In June 1582, Taka made contact with Chaya Shirōjirō Kiyonobu to retrieve information for a mission he was assigned to by Hanzō. Knowing that Oda Nobunaga would soon be attacked by his vassal Akechi Mitsuhide, Kiyonobu revealed that Taka was to retrieve Nobunaga's Sword of Eden before it would fall into enemy hands. On 21 June, during Mitsuhide's attack at Honnō-ji, Taka killed Nobunaga and brought the Sword to the Chinese Assassin Liu Yan to transport it away from Japan.

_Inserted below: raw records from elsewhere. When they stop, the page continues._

Crystal record: W4CS (I-4m2)

The starting structure is that of Mo2N (I4_1/amd), with N replaced by equal parts of C and S and Mo replaced by W in one ordered arrangement.

Method
PBE: plane-wave DFT (Quantum ESPRESSO), gave the structure
PET-MAD-S 1.6: machine-learned potential, relaxed for itself
LAK: meta-GGA DFT (VASP), at the PBE geometry
PBEsol: plane-wave DFT (VASP), relaxed for itself

Computing times, on virtual CPUs of a shared server
Method | k-points | One run
PBE (Quantum ESPRESSO) | 10×10×10 | 3 min on 8 CPUs
PBEsol (VASP) | 10×10×10 | not given
LAK (VASP) | 10×10×10 | not given
PET-MAD-S 1.6 | n/a | under 1 s on 1 CPU
One run is the wall time to compute the 6-atom cell from scratch, at fixed geometry with those k-points, plus any analysis of its bands, orbitals and charges, which differs between methods.

A machine-learned potential finds that this structure, once disturbed, distorts and gains at least 225 meV per atom. The density of states is a broadened average over interpolated bands, and can be 20% or more from the value at the Fermi level itself. The formation energy's elemental references include diamond-cubic C and the S8 molecule.

Structure
data_W4CS
_symmetry_space_group_name_H-M 'I-4m2'
_symmetry_Int_Tables_number 119
_cell_length_a 4.566
_cell_length_b 4.566
_cell_length_c 8.118
_cell_angle_alpha 90
_cell_angle_beta 90
_cell_angle_gamma 90
loop_
_atom_site_label
_atom_site_fract_x
_atom_site_fract_y
_atom_site_fract_z
C1 0.5 0 0.25
S1 0 0 0.5
W1 0 0.5 0.0102
W2 0 0 0.2176

Properties
Property | PBE | PET-MAD-S 1.6 | LAK | PBEsol
Formation energy (eV/atom) | 0.486 | 0.549 | n/a | 0.438
Volume per atom (Å³) | 14.10 | 13.86 | n/a | 13.75
Density of states at E_F (states/eV per atom) | 0.61 | n/a | 0.54 | 0.59

It has no band gap in PBE, and the states at the Fermi level are mainly W d.

Stability
At 0 K, PET-MAD-S 1.6 finds it unstable, with imaginary vibration at the zone centre (down to 117i cm⁻¹). In PBE it is unstable against its elements.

In 1596, Hanzō was murdered by Fūma Kotarō, and his lord Tokugawa Ieyasu reached out to Taka to investigate his murder. Realizing that none of Hanzō's rivals had the will or resources to launch such an attack, leading them to suspect that the Imperial Regent Toyotomi Hideyoshi was behind the attack. Ieyasu sent Taka to Date Masamune, a daimyo unwillingly serving the Toyotomi, to find any possible leads. After subduing Masamune, Taka acted upon his information and killed Hideyoshi in Fushimi Castle in 1598.
After the land was divided into east and west in the wake of Hideyoshi's murder, the Assassins continued to support the Tokugawa. Taka later participated in the Battle of Sekigahara on 21 October 1600 on the side of the Tokugawa, fighting alongside Ii Naomasa. After Naomasa was critically wounded by a rifle unit under Shima Sakon's command, Taka assassinated Sakon to exact revenge and ensure victory for the Tokugawa.
- His given name, in keeping with avian themed names, is possibly a reference to the Japanese proverb 鳶が鷹を生む (tobi ga taka o umu), literally translated as 'a hawk born from a kite' meaning a gifted child born to ordinary parents.